Last fall, 20 years after making his New York Philharmonic debut, Leif Ove Andsnes launched his tenure as the orchestra’s 2017-18 Mary and James G. Wallach Artist-in-Residence. This past weekend, the pianist returned to New York for their second collaboration of the season, playing Britten’s little-known Piano Concerto under the baton of Antonio Pappano.
As Anthony Tommasini noted in the New York Times, the concerto was, like the others the pianist has chosen for his residency, an unusual choice:
“Odds are you have never heard a performance of Britten’s Piano Concerto, even if you’re a regular concertgoer. The same holds true for another rarity, Debussy’s Fantaisie for Piano and Orchestra. And while Rachmaninoff’s Second and Third Piano Concertos are staples of the repertory, his Fourth Concerto tends to turn up only when an orchestra is surveying all four.
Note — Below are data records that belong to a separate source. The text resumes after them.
Relaxed point defects in In2SeTe (R3m)

Each is one defect in a periodic cell, named by the atoms that it adds and removes. Nearby atoms may have rearranged, and its site needn't be the most stable one. Unless it was free, the lattice is the bulk crystal's, which may come from another functional.

In in place of one Te atom (In25Se12Te11, charge -2, atomic moments summing to 0.6 μB), loosely relaxed in r2SCAN+rVV10:
48
Lattice="-8.3421 2.4082 -8.6495 -2.0855 -8.4286 -8.6495 -10.4276 1.2041 8.6495" pbc="T T T"
In -10.022 -5.746 -14.377
Te -12.506 -4.856 -13.075
In -8.324 -4.847 -12.119
Se -4.197 -7.202 -9.867
Se -14.565 -3.587 -9.885
Se -8.337 -0.025 -9.908
Se -10.41 -3.63 -9.792
Se -6.285 -3.645 -9.777
In -16.716 -4.795 -8.658
In -12.545 -4.83 -8.658
In -10.396 -1.161 -8.672
In -4.15 -4.84 -8.616
In -6.274 -1.185 -8.649
In -8.338 2.398 -8.555
In -8.348 -4.811 -8.505
In -12.515 -4.833 -5.876
In -17.059 -4.431 -5.881
In -18.64 -1.73 -5.854
In -14.594 -1.214 -5.879
In -10.381 -1.169 -5.888
In -6.268 -1.144 -5.86
In -4.111 -4.857 -5.828
In -8.308 -4.799 -5.735
Te -1.958 -3.704 -4.476
Te -14.625 -3.645 -4.504
Te -8.351 0.071 -4.45
Te -4.21 0.168 -4.505
Te -8.357 -7.271 -4.426
Te -10.449 -3.583 -4.414
Te -6.18 -3.563 -4.405
Te -16.705 -0.067 -4.444
Te -12.504 -0.012 -4.45
Se -10.47 -6.018 -1.29
Se -8.317 -2.415 -1.257
Se -12.554 -2.403 -1.205
Se -4.152 -2.388 -1.217
Se -14.62 1.177 -1.224
Se -10.471 1.171 -1.171
Se -6.298 1.219 -1.091
In -10.43 -3.641 0.013
In -6.249 -3.605 -0.021
In -8.396 -0.07 0.018
In -12.576 -0.028 0.026
In -4.134 0.003 0
In -8.384 -0.07 2.8
In -12.563 -0.021 2.816
In -4.137 0 2.776
Te -10.45 1.189 4.228

In in place of one Se atom (In25Se11Te12, charge +3), relaxed in r2SCAN+rVV10:
48
Lattice="-8.3421 2.4082 -8.6495 -2.0855 -8.4286 -8.6495 -10.4276 1.2041 8.6495" pbc="T T T"
In -10.379 -5.966 -14.329
Te -12.531 -4.785 -12.998
Te -8.324 -4.8 -12.878
Se -14.633 -3.631 -9.86
Se -10.429 -3.608 -9.88
Se -6.24 -3.575 -9.857
Se -4.186 -7.216 -9.806
Se -8.347 0.059 -9.772
In -12.493 -4.83 -8.705
In -8.325 -4.796 -8.69
In -10.458 -1.24 -8.663
In -4.205 -4.804 -8.606
In -6.254 -1.2 -8.612
In -8.515 2.367 -8.475
In -16.429 -4.956 -8.434
In -12.547 -4.801 -5.926
In -8.278 -4.773 -5.911
In -14.59 -1.199 -5.869
In -10.439 -1.11 -5.858
In -4.21 -4.795 -5.822
In -6.247 -1.223 -5.826
In -12.449 2.385 -5.834
In -18.75 -1.243 -5.716
In -16.69 -4.807 -5.642
Te -10.429 -3.634 -4.462
Te -8.385 -7.183 -4.432
Te -14.54 -3.585 -4.369
Te -2.091 -3.612 -4.384
Te -16.654 0.021 -4.385
Te -12.53 0.002 -4.374
Te -8.34 -0.01 -4.385
Te -6.273 -3.606 -4.339
Te -4.175 -0.035 -4.326
In -10.426 -5.921 -2.419
Se -8.403 -2.452 -1.211
Se -4.186 -2.401 -1.169
Se -14.609 1.234 -1.179
Se -10.434 1.19 -1.223
Se -6.265 1.214 -1.218
Se -12.498 -2.436 -1.127
In -6.285 -3.618 -0.012
In -12.482 0.016 0.004
In -8.344 -0.004 -0.046
In -4.226 0.006 0.01
In -10.434 -3.551 0.12
In -8.33 -0.038 2.736
In -12.588 -0.031 2.809
Te -10.391 1.222 4.204

In in place of one Se atom (In25Se11Te12, charge -1), relaxed in r2SCAN+rVV10:
48
Lattice="-8.3421 2.4082 -8.6495 -2.0855 -8.4286 -8.6495 -10.4276 1.2041 8.6495" pbc="T T T"
In -10.47 -6.058 -14.764
Te -8.35 -4.831 -13.323
Te -12.442 -4.851 -13.079
Se -4.355 -7.212 -9.836
Se -10.413 -3.667 -9.77
Se -14.412 -3.576 -9.828
Se -6.27 -3.631 -9.786
Se -8.421 -0.207 -9.831
In -16.626 -4.833 -8.853
In -8.324 -4.796 -8.561
In -4.164 -4.83 -8.626
In -10.458 -1.29 -8.551
In -14.597 -1.198 -8.603
In -6.238 -1.213 -8.628
In -12.478 -4.83 -8.545
In -16.608 -4.863 -6.031
In -12.52 -4.799 -5.766
In -8.319 -4.803 -5.776
In -4.153 -4.83 -5.839
In -14.614 -1.209 -5.813
In -10.424 -1.212 -5.774
In -6.231 -1.193 -5.839
Te -2.046 -3.667 -4.397
Te -14.647 -3.623 -4.373
Te -6.219 -3.596 -4.359
Te -16.734 -0.03 -4.398
Te -12.526 0 -4.358
Te -4.193 0.043 -4.36
Te -8.328 0.054 -4.438
Te -8.353 -7.199 -4.282
Te -10.413 -3.632 -4.289
In -10.412 -6.001 -1.428
Se -12.616 -2.295 -1.189
Se -8.219 -2.223 -1.166
Se -14.551 1.081 -1.195
Se -4.148 -2.4 -1.092
Se -10.451 1.202 -1.079
Se -6.299 1.268 -1.127
In -10.405 -3.535 -0.243
In -12.536 0 0.125
In -4.249 0.023 0.08
In -8.332 0.078 0.115
In -10.422 -3.562 2.588
In -12.543 -0.015 2.901
In -8.337 0.008 2.891
In -4.174 0.011 2.866
Te -10.433 1.216 4.339
In -10.473 1.138 8.359

In in place of one Se atom (In25Se11Te12, charge -3), relaxed in r2SCAN+rVV10:
48
Lattice="-8.3421 2.4082 -8.6495 -2.0855 -8.4286 -8.6495 -10.4276 1.2041 8.6495" pbc="T T T"
In -10.461 -6.107 -14.707
Te -8.357 -4.807 -13.236
Te -12.474 -4.857 -13.068
Se -8.33 -0.134 -9.881
Se -4.215 -7.225 -9.811
Se -14.501 -3.578 -9.758
Se -6.284 -3.653 -9.736
Se -10.444 -3.626 -9.709
In -16.922 -4.694 -8.832
In -4.145 -4.849 -8.62
In -14.593 -1.207 -8.556
In -6.26 -1.216 -8.602
In -10.408 -1.137 -8.636
In -12.536 -4.81 -8.514
In -8.359 -4.815 -8.547
In -16.607 -4.818 -6.007
In -10.384 -1.125 -5.871
In -8.338 -4.828 -5.766
In -4.121 -4.834 -5.827
In -14.587 -1.211 -5.772
In -6.266 -1.185 -5.808
In -12.534 -4.784 -5.731
Te -6.227 -3.619 -4.372
Te -10.4 -3.535 -4.351
Te -16.705 -0.035 -4.353
Te -12.477 0.03 -4.382
Te -4.199 0.037 -4.361
Te -8.287 -7.248 -4.316
Te -14.637 -3.604 -4.298
Te -2.09 -3.621 -4.326
Te -8.333 0.018 -4.331
In -10.394 -5.982 -2.101
Se -12.613 -2.38 -1.224
Se -4.202 -2.424 -1.173
Se -8.278 -2.314 -1.051
Se -14.586 1.117 -1.118
Se -6.314 1.245 -1.109
Se -10.457 1.199 -1.029
In -12.213 -7.14 -0.238
In -10.454 -3.877 -0.194
In -4.163 0.002 -0.013
In -12.571 -0.091 0.086
In -8.339 0.025 0.148
In -10.463 -3.524 2.632
In -4.148 0 2.76
In -12.547 -0.008 2.856
In -8.343 -0.001 2.928
Te -10.471 1.213 4.346

In in place of one Se atom (In25Se11Te12, charge -2, atomic moments summing to 0.5 μB), loosely relaxed in r2SCAN+rVV10:
48
Lattice="-8.3421 2.4082 -8.6495 -2.0855 -8.4286 -8.6495 -10.4276 1.2041 8.6495" pbc="T T T"
In -10.473 -6.086 -14.743
Te -8.357 -4.825 -13.287
Te -12.458 -4.857 -13.075
Se -8.376 -0.181 -9.857
Se -4.294 -7.218 -9.826
Se -6.286 -3.652 -9.761
Se -14.446 -3.574 -9.784
Se -10.424 -3.651 -9.734
In -16.777 -4.763 -8.853
In -4.159 -4.841 -8.626
In -14.586 -1.195 -8.582
In -10.435 -1.214 -8.592
In -6.247 -1.223 -8.62
In -12.499 -4.818 -8.517
In -8.343 -4.807 -8.534
In -16.608 -4.847 -6.025
In -4.141 -4.835 -5.836
In -14.597 -1.208 -5.794
In -10.407 -1.174 -5.819
In -6.245 -1.191 -5.829
In -12.522 -4.789 -5.734
In -8.331 -4.817 -5.748
Te -6.217 -3.603 -4.359
Te -2.06 -3.646 -4.381
Te -16.727 -0.038 -4.386
Te -12.503 0.02 -4.369
Te -8.326 0.039 -4.391
Te -4.194 0.036 -4.361
Te -8.333 -7.218 -4.26
Te -14.65 -3.613 -4.337
Te -10.407 -3.58 -4.298
In -10.405 -6 -1.833
Se -12.618 -2.337 -1.203
Se -14.569 1.091 -1.163
Se -4.169 -2.405 -1.141
Se -8.239 -2.255 -1.104
Se -6.309 1.263 -1.113
Se -10.449 1.206 -1.049
In -12.391 -7.221 -0.276
In -10.422 -3.709 -0.243
In -4.211 0.013 0.038
In -12.552 -0.042 0.103
In -8.334 0.061 0.143
In -10.441 -3.56 2.595
In -4.179 0.016 2.822
In -12.534 0 2.878
In -8.339 0.012 2.924
Te -10.446 1.22 4.364

Te in place of one In atom (In23Se12Te13, charge +1), loosely relaxed in r2SCAN+rVV10:
48
Lattice="-8.3421 2.4082 -8.6495 -2.0855 -8.4286 -8.6495 -10.4276 1.2041 8.6495" pbc="T T T"
Te -10.445 -5.1 -15.511
Te -12.37 -4.879 -13.464
Te -8.549 -4.95 -13.438
Se -8.354 -0.265 -9.895
Se -4.302 -7.138 -9.76
Se -14.536 -3.645 -9.81
Se -6.312 -3.575 -9.782
Se -10.446 -3.638 -9.73
In -16.569 -4.911 -8.627
In -14.618 -1.242 -8.589
In -12.5 -4.821 -8.513
In -8.34 -4.812 -8.538
In -10.475 -1.237 -8.489
In -6.237 -1.218 -8.47
In -16.603 -4.909 -5.867
In -8.347 -4.78 -5.756
In -4.275 -4.642 -5.8
In -14.579 -1.213 -5.8
In -12.535 -4.653 -5.727
In -10.3 -1.088 -5.705
In -6.388 -1.076 -5.675
Te -8.234 -7.196 -4.301
Te -2.104 -3.664 -4.295
Te -14.703 -3.586 -4.283
Te -10.416 -3.559 -4.292
Te -6.315 -3.539 -4.266
Te -16.605 0.02 -4.275
Te -12.516 0.006 -4.344
Te -4.161 0 -4.291
Te -8.359 0.2 -4.279
Se -4.183 -2.483 -1.16
Se -12.501 -2.371 -1.159
Se -6.283 1.259 -1.189
Se -8.309 -2.385 -1.142
Se -14.601 1.135 -1.132
Se -10.432 1.22 -1.072
Se -10.308 -5.948 -1.039
In -4.284 -0.08 -0.022
In -8.31 0.016 0.043
In -14.598 -3.471 0.079
In -10.422 -3.463 0.12
In -12.499 0 0.095
In -4.255 -0.09 2.741
In -10.358 -3.487 2.895
In -12.586 -0.074 2.891
In -8.181 -0.026 2.856
Te -10.395 1.216 4.213
In -10.432 1.104 7.206

Te in place of one In atom (In23Se12Te13, charge -1), relaxed in r2SCAN+rVV10:
48
Lattice="-8.3421 2.4082 -8.6495 -2.0855 -8.4286 -8.6495 -10.4276 1.2041 8.6495" pbc="T T T"
In -10.434 -5.873 -14.796
Te -8.373 -4.851 -13.159
Te -12.502 -4.832 -13.178
Se -8.387 -0.271 -9.998
Se -6.28 -3.637 -9.875
Se -4.683 -7.133 -9.814
Se -10.438 -3.754 -9.84
Se -14.436 -3.661 -9.784
In -10.381 -1.289 -8.742
In -6.354 -1.219 -8.745
In -8.317 -4.837 -8.64
In -4.231 -4.812 -8.621
In -14.602 -1.243 -8.614
In -16.444 -4.905 -8.533
In -12.433 -4.89 -8.537
In -10.473 -1.263 -5.97
In -6.22 -1.226 -5.971
In -4.204 -4.761 -5.86
In -16.598 -4.868 -5.774
In -12.473 -4.85 -5.755
In -8.315 -4.83 -5.846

Well, the pianist Leif Ove Andsnes has come to the rescue. For his stint this season as artist in residence with the New York Philharmonic, he made the adventurous decision to play these overlooked works on three programs. In October he gave an incisive account of Rachmaninoff’s Fourth that made a case for this episodic piece as its composer’s most experimental score. He will play the Debussy in April.”
As for the Britten, Tommasini found Andsnes’s interpretation as impressive as his programming choices:
“Mr. Andsnes gave an exhilarating performance of Britten’s unconventional four-movement concerto, last heard at the Philharmonic 36 years ago. … The vibrant, insightful performance Mr. Andsnes gave with Mr. Pappano and the Philharmonic was a revelation. The concerto’s four movements have a slightly ironic, Neo-Classical veneer. Mr. Andsnes delved beneath that surface to tease out the music’s mercurial shifts and manic energy. The piano writing is almost frenetically brilliant; Mr. Andsnes dispatched it with such effortless command and penetrating clarity that every burst of arm-blurring octaves, every tangled patch of passagework, seemed both meaningful and fantastical.”
His performance drew similar praise from the New York Classical Review:
“Andsnes dove in with supreme confidence, showing sharp articulation in the rushing figures of the piano part, occasionally testing the ensemble, but giving an invigorating reading. … A sense of whimsy came through in the variations of the Impromptu, finding stretches of impishness and closing with glittering arpeggios. The closing March was pure pounding excitement, as Andsnes dazzled in the frantic piano part.”
Next month, the pianist looks forward to revisiting this triumph, when he reprises Britten’s concerto at concerts in Berlin and Vienna.